Analysis of Bayed Beaches in Static Equilibrium

A bayed beach in equilibrium could be in a state of either dynamic or static equilibrium; the latter being a special case of the former when the absolute quantity of longshore transport is nil. As a bay approaches its equilibrium shape, the net sediment‐transport rate in the bay decreases and eventually ceases. The writers carried out a series of model beach studies to investigate the planform of crenulate‐shaped bays in static equilibrium. By adopting the method of measurement proposed by Hsu and Evans in 1989, the writers found that the effects of beach materials, wave characteristics (other than wave approach), and location and spacing of breakwaters need not be considered separately.
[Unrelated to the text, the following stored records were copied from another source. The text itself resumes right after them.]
With PET-OMat-S+D3(BJ) (machine-learned potential), we obtain for a 2D form of 3R-MoSSe (R3m) (2 layers) a cleavage energy Ecl of 0.57 J m-2.

With MACE-MPA-0+D3(BJ) (machine-learned potential), we obtain for a 2D form of monoclinic ZrSn₃S₈ (zirconium tin sulfide) (P2/m) (2 layers) a cleavage energy Ecl of 0.38 J m-2.

With r2SCAN+D3(BJ), we obtain for a 2D form of trigonal PbZrBr₆ (lead zirconium bromide) (P312) (3 layers) a cleavage energy Ecl of 0.16 J m-2.

Calculations on a sheet of Mo2S3Se (Pm) (4 layers) with rVV10 yield a cleavage energy Ecl of 0.50 J m-2.

With PBE+D3(BJ), we obtain for a sheet of 2H-TaS2 (P63/mmc) (3 layers) a cleavage energy Ecl of 0.55 J m-2.

Calculations on a 2D form of rhombohedral MoS₂ (3 layers) with r2SCAN+D3(BJ) yield a cleavage energy Ecl of 0.46 J m-2.

With MACE-MPA-0 (machine-learned potential), we obtain for a 2D form of orthorhombic ordered W₀.₅Mo₀.₅Te₂ (Pmn2₁) (2 layers) (remark: doubtful: it includes the strain energy of another functional's geometry) a cleavage energy Ecl of -0.11 J m-2.

With PBE+D3(BJ), we obtain for a sheet of BiVP2Br2 (Pm) (2 layers) a cleavage energy Ecl of 0.42 J m-2.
Calculated properties

K₃H₂F [#71], at 1.5 GPa / DFT-HSE06 (remark: without LO-TO splitting) / top optical phonon 750 cm-1
GaAl₃Sc₄O₁₂ [#2] / DFT-PBEsol / static permittivity 20.3
RuMoTaW [#99] / DFT-r2SCAN / resistivity times mean free path, ρλ (in the basal plane) 13.31 10⁻¹⁶ Ω m² / resistivity times mean free path, ρλ (along c) 17.53 10⁻¹⁶ Ω m²
MnPb₂O₃ [#71] / DFT-r2SCAN (remark: not the ground state) / density of states within about 0.2 eV of the Fermi level 0.157 states/eV per atom / spin polarisation near the Fermi level 18.43 % / largest spin moment on one atom 3.237 μB
LiRuF6 [P312], +2% biaxial strain in the (11-20) plane / CHGNet 0.3.0 (machine-learned potential) / lowest optical phonon at the zone centre (negative if imaginary) 76.86 cm⁻¹
zinc-blende BeSe, +0.5% biaxial strain in the (001) plane / DFT (LDA) (remark: without LO-TO splitting) / top optical phonon 518 cm-1; vs lab value: BeSe (F-43m): highest zone-centre phonon 501 cm⁻¹ (film, Raman scattering)
Ag₄SiGeSe₆ [#8] / DFT-r2SCAN / lowest optical phonon at the zone centre (negative if imaginary) 14.38 cm⁻¹
CuNi₂Mo [#123], on the lattice of MoPt2Cu / DFT-PBEsol / phonon-limited resistivity at 300 K 19.4 μΩ cm
Ga₂TeSe [#166], +3% shear strain between [11-20] and [1-100] / DFT (LDA) / density of states within about 0.2 eV of the Fermi level 0.400 states/eV per atom / mean Fermi velocity 9.486 10⁵ m/s
cadmoselite (CdSe) / DFT-r2SCAN / lowest optical phonon at the zone centre (negative if imaginary) 33.96 cm⁻¹ / mean lattice thermal conductivity at 300 K 8.228 W/(m K) / lattice thermal conductivity along the c axis at 300 K 8.646 W/(m K) / mean lattice thermal conductivity at 300 K with a single isotope of each element 8.447 W/(m K); vs lab value: thermal conductivity 0.09 W/(cm K), or 9 W/(m K) (wurtzite, 300 K), thermal conductivity 6.9 W/(m K) (hexagonal, single crystal, along c, undoped)
K2CaCdBiSb [I212121] / HISS / transverse speed of sound in a polycrystal 1.731 km/s / elastic Debye temperature 173.5 K
Zn₂AcPAs₂N₂ [#42] / DFT-PBEsol / calculated band gap 0.00 eV
W₃Se₂Te₄ [#187], -2.4% uniaxial strain along [0001] / rVV10 / calculated smallest direct gap 0.365 eV
AgZnCo₄Zr₄ [#12] / DFT-HSE06 (remark: doubtful: the cells may be in different spin or electronic states, so their differences needn't come from the stated change) / density of states within about 0.4 eV of the Fermi level 0.595 states/eV per atom / highest zone-centre vibration of the computed cell 244.3 cm⁻¹
AgAlSeTe [I212121] / TPSSh / calculated smallest direct gap 1.903 eV
SnSi3Ge6 [Cm], at 2 GPa / DFT-PBEsol / calculated smallest direct gap 0.499 eV
Hg₂GeSiAs₄ [#82] / rev-vdW-DF2 (remark: without LO-TO splitting) / top optical phonon 346 cm-1
Ca2MoO5 [C2], at 3 GPa / DFT-HSE06 / lowest optical phonon at the zone centre (negative if imaginary) 166.1 cm⁻¹
AlN [#216], -2% uniaxial strain along [110] / r2SCAN+rVV10 / volume 10.3 Å³/atom; vs lab value: unstrained AlN (P63mc): volume 10.43 Å³/atom (diffraction)
ZrHf₃Ge₄Sb₄ [#107], at 4 GPa / DFT-HSE06 / density of states within about 0.4 eV of the Fermi level 0.265 states/eV per atom
RhIrScMg [#216] / PET-OMAD-S (machine-learned potential) / volume 15.4 Å³/atom
Si5C3Ge2 [I-4m2], -0.8% biaxial strain in the (001) plane / DFT-PBEsol / density of states within about 0.2 eV of the Fermi level 0.185 states/eV per atom / mean in-plane stress, positive in tension -1.536 GPa
W₂TaNbSi₂ [#42], on the lattice of HfTaW2Si2 / AM05 / density of states within about 0.2 eV of the Fermi level 0.781 states/eV per atom
LaSbO4 [I41/a] / r2SCAN+D3(BJ) / volume 14.2 Å³/atom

compound & symmetry & theory & theoretical VBM–CBM gap [eV] \\
\hline
MgSn5O6 & P4mm & HSE06@PBE & 0.94 \\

Simulation summary

YCrTeO6 (P-31c)
functional: r2SCAN+U
B_0: 162 GPa

Al1 Ba2 O6 Ru1 (No. 166)
functional: r2SCAN
B_0: 137 GPa

B1 Co2 (No. 140)
functional: r2SCAN
B_0: 280 GPa

As1 Ir1 S1 (No. 29)
functional: r2SCAN
B_0: 182 GPa

MgNiGa4 (Cmcm)
functional: r2SCAN
B_0: 86 GPa

In1 La2 N3 (No. 15)
functional: r2SCAN
B_0: 95 GPa

Ca1 Ir1 O6 Si1 (No. 163)
functional: r2SCAN
B_0: 131 GPa

Cr1 Sc2 Si2 (No. 12)
functional: r2SCAN
B_0: 101 GPa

At the HSE06 + Boltzmann transport with a constant mean free path level, 1T-Nb2CS2 (r2SCAN structure) (remark: the same calculation in r2SCAN missed its lab check; without dispersion, so weakly bound layers or chains may lie too far apart; so anisotropic that a polycrystal's value can lie far from the mean; numerically unsure, as it hardly conducts in one direction) shows a n_H(295 K) from the magnitude of the mean Hall coefficient of 1.16 ×10²² cm⁻³. At the LAK + Boltzmann transport with a constant mean free path level, Mn5Si3-type Zr5Si3 (r2SCAN structure) (remark: the same calculation in r2SCAN missed its lab check) shows a n_H(295 K) from the magnitude of the mean Hall coefficient of 12.5 ×10²² cm⁻³ and a Hall mobility at 295 K normalized to a 1 nm mean free path of 0.191 cm2/V·s.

In further consideration of the tangent of the bay planform at the downcoast control point, the writers found that a second‐order polynomial equation of $R/R_0$ with $(\beta /\theta )$ as the parameter could be used to describe the crenulate‐shaped bay in static equilibrium for a wide range of wave obliquity, $\beta$; $R$ is the shortest line between the upcoast breakwater to a point on the beach, and $\theta$ is the angle between this line and the incident wave crests; $R=R_0$ when $\theta =\beta$. This approach also leads to the simplification of the proposed equation and reduces the number of unknowns from three unknown coefficients to a single variable, $\alpha (\alpha =\alpha \{\beta \left\}\right)$, which had been determined using the results of the present study and indirect comparison with published data. A list of $\alpha$ for a wide range of wave obliquity is also presented.